Sunday, August 9, 2009

The Birds & The Bees - PG Rated

Hopefully living in Bulungula has saved me from ever again having to suffer coughing fits, related to awkward questions, normally arising at bath time.
Naked parents at bath time create problems for paternal minds.
My own advice to any parents with young kids is as follows:
Never bath together. Ever. No matter how young they are.
Instil a Victorian sense of decorum to anything bathroom related.
Being naked in a bath with three year olds leads to all sorts of awkward questions:
“What those are for dad?”
Easy one buddy, nuts.
This quickly goes down hill as the dreaded pre-curser gets asked “What are they for?”
Soon you are at a dead end -“How do dads get the seeds into moms?”
This is when you submerge to rinse off the shampoo.
Seven years olds also can get their facts awkwardly mixed up, a year or so ago, our now nine year old proudly understood that at birth the woman’s body had all the eggs she would use in her lifetime stored up and ready for release.
This was three decades sooner than her father understood this.
She also, via her mother and school, had a broad understanding that there was an act called sex.
However, she was temporarily under the impression that the mother got “topped up” once by the father, and in the same way eggs were regularly released, so to were the all importent seeds.
One top up and you were good to go.
A point that mothers the world over probably wish was true, no doubt.
She was aghast to realise one day, after learning this was not the case and counting her siblings, that her parents had had sex at least three times.
With a disgusted face, she cringed out, “Gross dad, do you mean you and mom have had sex more than once? That’s disgusting”
She was pretty upset about this.

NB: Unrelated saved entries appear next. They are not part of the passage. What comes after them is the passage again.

[GFN1-xTB (tight binding)] B2NAs [C2/m], -1% biaxial strain in the (001) plane: density of states within about 0.2 eV of the Fermi level = 0.094 states/eV per atom, energy relative to the unstrained cell = 1.922 meV/atom, mean in-plane stress, positive in tension = -3.076 GPa
[LAK] Co2Si [P63/mmc]: density of states within about 0.2 eV of the Fermi level = 0.678 states/eV per atom
[DFT (PBE)] NiSi2 [Fm-3m]: density of states within about 0.2 eV of the Fermi level = 0.304 states/eV per atom, mean Fermi velocity = 6.869 10⁵ m/s, shear modulus (Hill average) = 47.27 GPa, Young's modulus (Hill average) = 127.8 GPa, elastic constant C11 = 179.2 GPa, elastic constant C12 = 126.0 GPa
[WC] LiAs [P4/mmm]: density of states within about 0.2 eV of the Fermi level = 0.249 states/eV per atom, mean Fermi velocity = 13.46 10⁵ m/s
[vdW-DF-C09] Sr2SbVO6 [Pm], +2% uniaxial strain along [100]: density of states within about 0.2 eV of the Fermi level = 0.174 states/eV per atom, spin polarisation near the Fermi level = 70.24 %, largest spin moment on one atom = 0.638 μB
[AM05] α-NiS, +3.6% biaxial strain in the (0001) plane, other dimensions held: density of states within about 0.2 eV of the Fermi level = 0.765 states/eV per atom, mean Fermi velocity = 3.151 10⁵ m/s
[DFT (PBEsol)] FeB-type HfSi, +3% shear strain between [001] and [010]: density of states within about 0.2 eV of the Fermi level = 0.218 states/eV per atom, energy relative to the unstrained cell = 3.982 meV/atom, shear stress = 2.567 GPa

More so than her mother.
(What the hell did she think they had done to earn an hour of TV with treats on Sunday mornings?)
Anyway, no more of this I should think.
Bulungula has cleared all this up.
Our kids have now seen penises in all shapes and sizes.
Penises no longer raise the slightest interest.
Bulls, donkeys, mules and horses seem to live in a constant state of readiness.
They have seen goats, dogs, and even sheep having sex.
Cats on heat prowl around all night.
Chickens might be quick, but even these appear on the radar.
“Dad, the rooster is mating with Pamela Anderson (this is our chicken Pamela Anderson, and not THE Pamela Anderson), and her bum is all open and everything”
Gorgeous.
Followed by Mila asking, “Shame, isn’t that sore?”
I am not kidding you when I tell you that when we were playing “the cloud game” a while ago, one of my wife’s offspring said, “look at that cloud, it looks like two goats mating”
More positive teaching comes in the form of the chickens and their eggs.
One of our chickens had 11 chicks hatch about 10 days ago. One got crushed (Pamela Anderson again) on their first night, but the rest are doing pretty well.
Mr Snuffles (hey, the kids chose the names), has been sitting on another 12 eggs for the past two weeks, and these also started hatching today. This was very exciting and the kids made a lot of trips to the coop to check on progress, and at one stage we brought an egg inside for them to watch it hatch on the bed.
All very educational.
Also, with so many cute calves, sheep, goats and foals around, they are getting a very rounded and positive education.
All good.
One low point of note.
Sedgewick is still alive. And smelling of faeces.
That is not the lowpoint in itself.
The fact that we have twice caught him trying to mate with our very startled six month old kitten is far more concerning.
It really happened.
I think this could safely be described as the low point in any dogs life.
“Dad!, dad! Sedgewick is mating with cheetah”
And by golly gosh, so he was.
We even had time to get a photo to prove it.
This is sex education you can’t get in any school.
I think I can safely assume that I will never have to broach the Birds & the Bees again

Sedgwick with twitching buttocks - about to mount our bewildered cat.

1 comment:

  1. Heh heh heh. All this to look forward to with ours eh? I will prepare an elaborate string of lies. Couldn't you just say that it was for peeing? Naturally, one's nuts are for playing with.
    Sedgewick is indeed a filthy animal. Cross species and under-age too. That's like you and a baby gibbon.